**Excerpted passage:**
=== Section Start ===

Hey Banker, your UI is bumming my UX!

Earlier this year my wife and I moved our banking to the NAB and I was exposed to a new network of ATM’s. The first time I withdrew cash from a NAB branded ATM, the machine (which looked like it came out with James Cook on the Endeavour) asked me if I’d like to nominate this as my ‘favourite transaction’.

I was hesitant yet intrigued enough to press ‘Yes’ and now every time I use the ATM it prompts me to use my favourite transaction or, if not, nominate a new one.

I don’t know about you, but I can’t recall the last time I withdrew the same amount of money from an ATM twice in a row. Maybe as a student living on International Roast and breakfast cereal my most common and certainly most frequent withdrawal was 1 x $20, but nowadays there’s no pattern at all and its highly unlikely there won’t be until I buy a set of bowls, don the whites and start drinking shandy’s during the meat raffles at my local bowlo every Wednesday afternoon.

This feature isn’t clever nor does it save time, especially when it’s delivered on a machine that’s as slow as a wet week. It’s actually quite annoying.

To be fair to the NAB, our experience as new customers has been very good. The staff in our local branch are exceptional and the on-line experience on par with other institutions I’ve banked with but the person in the Customer Delight department at Melbourne HQ who thought a ‘favourite transaction’ feature would position the bank as caring and innovative clearly doesn’t live in the real world.

User Interface (UI), User Experience (UX) and Customer Experience (CX) have made their way to the top of the marketing buzzwords pyramid over the past few years. Everywhere I look there seems to be a new expert or consultant. There’s no doubt that defining the functionality and features of any digital application and the hardware that facilitates this is a science and, with technology permeating every aspect of our lives, screen time has become a critical aspect of almost everything we do. But these developments have to enhance any engagement or transaction or they can actually erode loyalty. Windows 10 isn’t going to bring down Microsoft but the majority of users seem to think it’s a stinker.

My mates and I were early adopters of on-line footy tipping and set up a competition on footytips.com.au in 1998. The founders sold to ESPN for a gazillion dollars a few years back who then promptly changed a perfectly good site into one that I find incredibly annoying every time I log-on. We all adapt and we all forgive (even us Gen Xer’s!) but I’m still struggling with that one because it was such a regression.  Would I recommend footytips.com.au to anyone starting a competition today? I don’t think so, but a few years back I would have put on a ticker-tape parade for them if they’d asked!

=== Section End ===

**Exercise directions:** According to the article on banking and user experience, in what year did the writer and the writer's mates set up a competition on footytips.com.au?

**Entries shown:**
=== Section Start ===

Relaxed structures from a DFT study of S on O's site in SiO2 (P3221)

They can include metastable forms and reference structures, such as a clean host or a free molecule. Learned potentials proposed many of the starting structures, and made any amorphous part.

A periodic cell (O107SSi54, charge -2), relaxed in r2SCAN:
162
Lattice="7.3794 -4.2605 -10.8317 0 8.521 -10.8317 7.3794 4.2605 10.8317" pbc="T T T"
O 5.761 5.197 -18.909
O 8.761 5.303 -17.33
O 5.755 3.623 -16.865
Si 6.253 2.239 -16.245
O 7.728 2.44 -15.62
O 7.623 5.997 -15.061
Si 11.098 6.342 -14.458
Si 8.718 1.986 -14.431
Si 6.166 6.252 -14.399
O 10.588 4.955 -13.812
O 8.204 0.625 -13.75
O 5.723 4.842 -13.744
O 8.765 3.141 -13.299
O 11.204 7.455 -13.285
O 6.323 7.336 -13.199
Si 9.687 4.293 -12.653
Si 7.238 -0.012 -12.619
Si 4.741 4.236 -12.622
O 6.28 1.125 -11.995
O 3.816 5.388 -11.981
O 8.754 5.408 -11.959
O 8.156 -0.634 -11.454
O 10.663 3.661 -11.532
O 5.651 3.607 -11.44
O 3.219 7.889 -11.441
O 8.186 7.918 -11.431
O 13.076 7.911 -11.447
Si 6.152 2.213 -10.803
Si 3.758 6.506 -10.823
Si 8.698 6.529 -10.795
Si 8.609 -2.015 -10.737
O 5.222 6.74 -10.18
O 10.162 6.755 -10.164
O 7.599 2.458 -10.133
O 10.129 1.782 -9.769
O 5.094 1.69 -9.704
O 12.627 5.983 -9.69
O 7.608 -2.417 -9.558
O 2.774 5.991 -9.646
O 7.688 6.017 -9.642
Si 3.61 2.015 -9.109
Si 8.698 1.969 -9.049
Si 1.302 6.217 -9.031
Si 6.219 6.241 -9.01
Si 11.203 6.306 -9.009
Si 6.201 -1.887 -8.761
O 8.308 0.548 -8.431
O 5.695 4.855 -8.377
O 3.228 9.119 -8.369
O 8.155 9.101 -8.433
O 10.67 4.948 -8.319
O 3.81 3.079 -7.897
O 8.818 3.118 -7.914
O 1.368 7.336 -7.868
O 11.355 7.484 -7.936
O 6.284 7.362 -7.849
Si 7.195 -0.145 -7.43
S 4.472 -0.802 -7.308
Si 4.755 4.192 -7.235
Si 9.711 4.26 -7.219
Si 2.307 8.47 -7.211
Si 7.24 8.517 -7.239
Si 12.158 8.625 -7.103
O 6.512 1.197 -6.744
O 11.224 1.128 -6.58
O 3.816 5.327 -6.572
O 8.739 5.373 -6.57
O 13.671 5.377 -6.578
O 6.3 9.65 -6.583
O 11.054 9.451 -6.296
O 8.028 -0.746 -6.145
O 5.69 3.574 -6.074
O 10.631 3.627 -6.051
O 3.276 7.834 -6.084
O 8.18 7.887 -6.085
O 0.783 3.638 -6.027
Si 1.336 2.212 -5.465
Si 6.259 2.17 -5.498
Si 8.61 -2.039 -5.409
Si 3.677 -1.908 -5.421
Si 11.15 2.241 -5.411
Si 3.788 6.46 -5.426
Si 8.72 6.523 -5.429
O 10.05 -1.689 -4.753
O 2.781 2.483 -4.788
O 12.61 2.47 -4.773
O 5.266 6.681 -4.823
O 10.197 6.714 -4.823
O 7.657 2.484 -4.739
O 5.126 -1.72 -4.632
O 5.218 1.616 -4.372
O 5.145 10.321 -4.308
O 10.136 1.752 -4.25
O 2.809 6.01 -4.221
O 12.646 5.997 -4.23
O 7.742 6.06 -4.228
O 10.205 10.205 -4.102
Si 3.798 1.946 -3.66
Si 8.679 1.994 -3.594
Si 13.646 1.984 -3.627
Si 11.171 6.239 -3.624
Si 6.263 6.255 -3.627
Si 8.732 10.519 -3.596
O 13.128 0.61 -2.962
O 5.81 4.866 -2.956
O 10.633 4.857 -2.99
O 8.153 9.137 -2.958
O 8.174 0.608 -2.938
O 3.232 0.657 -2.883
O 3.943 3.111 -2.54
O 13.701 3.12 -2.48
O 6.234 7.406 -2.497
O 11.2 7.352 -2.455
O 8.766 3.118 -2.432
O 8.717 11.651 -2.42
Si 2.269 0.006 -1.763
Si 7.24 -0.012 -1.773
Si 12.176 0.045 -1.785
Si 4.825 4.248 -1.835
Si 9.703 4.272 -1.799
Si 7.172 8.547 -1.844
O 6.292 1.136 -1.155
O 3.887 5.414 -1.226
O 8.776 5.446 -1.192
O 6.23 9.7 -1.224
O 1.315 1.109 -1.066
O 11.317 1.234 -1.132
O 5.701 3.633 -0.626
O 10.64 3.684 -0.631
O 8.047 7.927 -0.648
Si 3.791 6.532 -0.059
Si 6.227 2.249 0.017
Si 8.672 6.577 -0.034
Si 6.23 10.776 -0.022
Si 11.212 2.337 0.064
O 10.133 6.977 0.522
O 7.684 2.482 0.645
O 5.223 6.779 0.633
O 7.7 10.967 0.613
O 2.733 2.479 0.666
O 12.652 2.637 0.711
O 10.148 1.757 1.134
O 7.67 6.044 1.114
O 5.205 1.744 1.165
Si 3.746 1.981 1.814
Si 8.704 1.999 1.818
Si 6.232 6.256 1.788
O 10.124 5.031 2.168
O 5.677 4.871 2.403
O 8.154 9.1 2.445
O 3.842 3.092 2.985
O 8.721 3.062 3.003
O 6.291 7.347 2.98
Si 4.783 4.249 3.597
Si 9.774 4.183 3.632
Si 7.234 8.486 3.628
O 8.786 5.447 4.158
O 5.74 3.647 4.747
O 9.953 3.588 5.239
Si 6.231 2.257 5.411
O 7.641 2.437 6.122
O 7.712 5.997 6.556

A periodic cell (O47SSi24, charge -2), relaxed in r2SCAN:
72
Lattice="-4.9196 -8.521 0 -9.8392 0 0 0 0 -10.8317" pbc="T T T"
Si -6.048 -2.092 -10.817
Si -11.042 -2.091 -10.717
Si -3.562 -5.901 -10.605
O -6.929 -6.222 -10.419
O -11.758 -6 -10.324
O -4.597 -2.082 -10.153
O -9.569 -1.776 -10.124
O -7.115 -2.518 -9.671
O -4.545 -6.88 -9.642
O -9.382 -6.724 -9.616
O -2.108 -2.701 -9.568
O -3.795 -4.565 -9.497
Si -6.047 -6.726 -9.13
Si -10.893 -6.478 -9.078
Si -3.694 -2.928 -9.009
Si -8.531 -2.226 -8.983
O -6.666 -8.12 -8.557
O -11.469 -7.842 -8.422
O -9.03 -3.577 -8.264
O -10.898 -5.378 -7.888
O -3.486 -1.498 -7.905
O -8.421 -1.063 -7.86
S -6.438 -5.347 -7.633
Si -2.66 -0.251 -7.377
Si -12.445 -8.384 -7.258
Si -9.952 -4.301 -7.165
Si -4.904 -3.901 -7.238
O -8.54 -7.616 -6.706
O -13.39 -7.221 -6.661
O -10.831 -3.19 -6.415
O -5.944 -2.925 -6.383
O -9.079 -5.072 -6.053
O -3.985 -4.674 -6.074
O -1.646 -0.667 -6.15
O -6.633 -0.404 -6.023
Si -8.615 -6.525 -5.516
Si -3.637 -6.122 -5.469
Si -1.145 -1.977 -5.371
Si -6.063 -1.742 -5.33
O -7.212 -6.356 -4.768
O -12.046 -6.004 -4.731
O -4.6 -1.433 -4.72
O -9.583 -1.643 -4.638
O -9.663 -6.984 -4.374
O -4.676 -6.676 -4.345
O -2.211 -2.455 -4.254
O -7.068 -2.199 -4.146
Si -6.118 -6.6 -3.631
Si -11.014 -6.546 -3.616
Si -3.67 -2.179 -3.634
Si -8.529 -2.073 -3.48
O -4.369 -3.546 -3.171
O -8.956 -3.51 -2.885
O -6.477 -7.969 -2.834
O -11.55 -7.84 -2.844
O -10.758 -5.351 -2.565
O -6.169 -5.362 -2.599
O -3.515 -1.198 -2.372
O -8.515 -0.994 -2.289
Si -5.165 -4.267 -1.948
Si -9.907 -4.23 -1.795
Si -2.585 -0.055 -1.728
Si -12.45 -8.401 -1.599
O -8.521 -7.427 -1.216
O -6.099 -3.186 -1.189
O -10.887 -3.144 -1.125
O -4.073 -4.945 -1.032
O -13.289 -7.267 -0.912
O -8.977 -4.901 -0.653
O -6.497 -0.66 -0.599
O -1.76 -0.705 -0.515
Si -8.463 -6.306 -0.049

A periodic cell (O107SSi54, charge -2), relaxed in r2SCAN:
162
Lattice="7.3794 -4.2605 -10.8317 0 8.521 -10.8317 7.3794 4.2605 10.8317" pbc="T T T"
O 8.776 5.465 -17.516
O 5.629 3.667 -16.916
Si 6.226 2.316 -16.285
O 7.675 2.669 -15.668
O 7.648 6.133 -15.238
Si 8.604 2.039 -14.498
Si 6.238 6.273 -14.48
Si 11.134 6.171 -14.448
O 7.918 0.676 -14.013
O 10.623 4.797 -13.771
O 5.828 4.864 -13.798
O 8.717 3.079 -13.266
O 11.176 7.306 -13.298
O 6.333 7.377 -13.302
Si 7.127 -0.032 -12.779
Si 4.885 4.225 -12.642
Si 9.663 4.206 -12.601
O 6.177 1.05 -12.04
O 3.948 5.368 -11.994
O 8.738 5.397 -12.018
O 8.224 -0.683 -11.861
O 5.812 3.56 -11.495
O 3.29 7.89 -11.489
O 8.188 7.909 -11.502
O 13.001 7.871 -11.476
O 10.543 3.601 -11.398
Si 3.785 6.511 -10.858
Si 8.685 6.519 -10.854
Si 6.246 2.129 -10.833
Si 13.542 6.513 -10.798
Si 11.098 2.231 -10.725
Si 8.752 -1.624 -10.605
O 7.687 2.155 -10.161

=== Section End ===

**Answer section:** 1998